According to the Register story, very few jurisdictions are meeting their requirements.
Only 18 jurisdictions in the state are on track to meet their goals in every category they were given a RHNA goal for, though a few of them are local: the towns of Calistoga and St. Helena along with the unincorporated areas of Sonoma County. Just to our north both Ukiah and Mendocino County were also part of the 18.
“Another 33 jurisdictions were on track in three of four categories, 75 were on track in only two categories, 197 were on track in only one category (and for most of them, it was the above-moderate-income category) and 216 weren’t on track in any category. (That includes Industry, the only city in California that wasn’t asked to permit any new homes in this RHNA cycle),” the article said.

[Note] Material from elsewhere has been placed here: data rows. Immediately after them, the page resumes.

First-principles data

## Ru2Si3 (Pbcn), (010) surface, ending in Ru over 2 Si and Ru
DFT (r2SCAN) results
surface energy γ: 2.6 J/m²

## LaCuIn (P-62m), (11-21) surface, ending in 2 Cu over 2 La
DFT (r2SCAN) results
WF: 3.1 eV

## Li2UCl6 (P-31c)
hybrid DFT (HSE06) results
calculated Eg (monolayer): 3.23 eV

## AlB2-type U₂Ti (101̄0), terminated by half a layer of Ti, with U beneath
DFT (r2SCAN) results
mean in-plane tensile surface stress: 2.5 N/m

## Sr₆RhPd (C2/m)
r²SCAN+rVV10 results
E_f: -0.2 eV/atom

## Ti₆Ga₂O (100) (Fm3̄m), Ti₄O-terminated, with Ti₂Ga₂ beneath, from the bulk band edges
DFT (r2SCAN) results
ionization potential: 4.1 eV

## anatase TiO₂, Vac_{Ti}-mediated Hf_{Ti} diffusion, net charge -4
RPA+ on HSE06's orbitals results
remark: The r2SCAN search in 216 sites also met a path whose top is at only about 2.3 eV; this method missed its lab check
migration barrier in the (1 0 1̄) plane: 2.85 eV

## ilmenite-type MgSiO₃, native Si interstitial
DD-RSH-CAM results
(0/+1) CTL above the VBM: 7.74 eV
(0/+1) CTL below the CBM: 2.47 eV
(−2/0) CTL above the VBM: 8.36 eV
(−2/0) CTL below the CBM: 1.84 eV

## K₂PdP₂ (010) (Cmcm), K-terminated, with 2 P beneath
r²SCAN+rVV10 results
remark: The ionisation energy lies outside the usual range, so it may be wrong
mean in-plane tensile surface stress: 0.4 N/m

## ZnIn₂SnP₄ (I4̄2m), Al-on-Zn substitution, in the growth limit that most favours this defect
r²SCAN with HSE06 band edges results
formation energy for EF in the middle of the band gap: 0.02 eV

## CaNi12B6 (R-3m), (11-20) surface, ending in CaNi2B2 over 3 Ni
DFT (r2SCAN) results
WF: 4.0 eV

## NdBi₂O₄I (P4/mmm), Te-on-I substitution
hybrid DFT (HSE06) results
remark: 4f levels left out
(+2/+3) CTL above the VBM: 0.03 eV
(+2/+3) CTL below the CBM: 2.01 eV
(+1/+2) CTL above the VBM: 0.15 eV
(+1/+2) CTL below the CBM: 1.89 eV
(0/+1) CTL above the VBM: 0.59 eV
(0/+1) CTL below the CBM: 1.45 eV

## diamond (C), substitutional Pt impurity, in the growth limit that most favours this defect
r²SCAN with HSE06 band edges results
formation energy for EF in the middle of the band gap: 13.16 eV

## orthorhombic-I HfO₂ (Pbca), Sc-on-Hf substitution
r²SCAN with HSE06 band edges results
ZPL energy for electron capture by the 0 charge state: 5.00 eV
lattice reorganization energy λ (e⁻ capture, initial q = 0): 1.13 eV
average phonon energy for electron capture in charge state 0: 52 meV
lower-bound Huang-Rhys factor for capture of an electron by the defect with charge 0: 21.8
classical barrier for nonradiative electron capture in the 0 charge state: 3.33 eV
emission maximum assuming radiative electron capture by a center of charge 0: 3.87 eV

## RbEr₂Cu₃S₅ (001) (Cmcm), S-terminated, with Er beneath and, on the other side, RbCuS-terminated, with S beneath
DFT (r2SCAN) results
mean surface excess energy per unit area: 0.46 J/m²
average isotropic surface stress (positive = tensile): 0.3 N/m

## cuprite-type Ag₂O, native O interstitial
r²SCAN with HSE06 band edges results
(0/+1) CTL above the VBM: 0.36 eV
(0/+1) CTL below the CBM: 0.78 eV
(−1/0) CTL above the VBM: 1.12 eV
(−1/0) CTL below the CBM: 0.02 eV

There continues to be an issue of jurisdictions ignoring affordable housing, but not more expensive housing
According to the article, almost one-third of jurisdictions — 172 cities and counties — have reported zero permits for low- and very-low-income housing during their current RHNA cycles. Those two categories are considered “affordable housing” — within the means of homebuyers who make less than 80% of the area’s median income. Moderate-income housing isn’t faring much better — about 83,000 units have been permitted statewide, short of the 143,000 needed to be on track.
However, jurisdictions statewide have permitted about 490,000 housing units during those years that would only be affordable to buyers making 120% or more of the area’s median income. That exceeds not just how many they’d need to be on track (339,000) but the total collective goal of about 488,000 homes.

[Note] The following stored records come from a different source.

PBEsol predicts that CaMg2PBi [No. 156] has a lowest optical phonon at the zone centre (negative if imaginary) of 102.6 cm⁻¹.
SevenNet-l3i5 (machine-learned potential) gives Pb4Si3C [P3m1] a lowest optical phonon at the zone centre (negative if imaginary) of 21.05 cm⁻¹.
PBEsol gives MgBi [No. 187] a lowest optical phonon at the zone centre (negative if imaginary) of 112.0 cm⁻¹.
optB88-vdW gives ordered Hg0.5Zn0.5S [No. 156] a lowest optical phonon at the zone centre (negative if imaginary) of 35.19 cm⁻¹.
PET-MAD-S 1.6 (machine-learned potential) predicts that Al4C2Sn [No. 160] has a lowest optical phonon at the zone centre (negative if imaginary) of 17.09 cm⁻¹.
SevenNet-l3i5 (machine-learned potential) predicts that VGeSi [Fdd2] has a lowest optical phonon at the zone centre (negative if imaginary) of 129.4 cm⁻¹.
PBE+D3 gives rutile tin dioxide a lowest optical phonon at the zone centre (negative if imaginary) of 87.05 cm⁻¹.
PBE+D3 gives BiSbS3 [No. 160] a lowest optical phonon at the zone centre (negative if imaginary) of 50.44 cm⁻¹.
GFN1-xTB (tight binding) gives GeBi4Te7 [No. 164] (-0.75% uniaxial strain along [1-100]) a lowest optical phonon at the zone centre (negative if imaginary) of -151.5 cm⁻¹.
As measured, Ga0.5Al0.5N (alloy, P63mc) has an electronic permittivity of 4.4 (film, in the basal plane, infrared ellipsometry). PBEsol gives ordered Ga0.5Al0.5N [No. 156] (+1% uniaxial strain along [0001]) a lowest optical phonon at the zone centre (negative if imaginary) of 115.4 cm⁻¹, a mean electronic relative permittivity of 5.160, a long-wavelength refractive index (mean over directions) of 2.272 and a birefringence (extraordinary less ordinary index) of 0.047.
PET-OMAD-S (machine-learned potential) gives YScIn4N6 [No. 8] a lowest optical phonon at the zone centre (negative if imaginary) of 90.40 cm⁻¹.
PET-OMAD-S+D3(BJ) (machine-learned potential) gives rhombohedral LaGaO3 [R-3c] (+1.2% biaxial strain in the (0001) plane) a lowest optical phonon at the zone centre (negative if imaginary) of 67.19 cm⁻¹.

There also appears to be a significant gap between wealthy cities and poorer ones in their ability to meet goals. There is also a correlation between the type of housing being built and the relative wealth of the jurisdiction, with “poorer cities … getting D’s in the moderate and expensive housing categories. But cities with medium and high income levels are permitting many more expensive housing units, averaging B grades in that category, which helps to pull their overall grades up.”
According to the story, half of the 116,661 homes permitted that year were in just 20 jurisdictions. Fifty-five jurisdictions, or about 10%, didn’t report any new homes.
Cities and counties added just under 10,000 affordable housing units in 2019. Los Angeles also had the most, with 1,255, followed by San Francisco with 1,132. More than half of jurisdictions didn’t permit any affordable housing in 2019.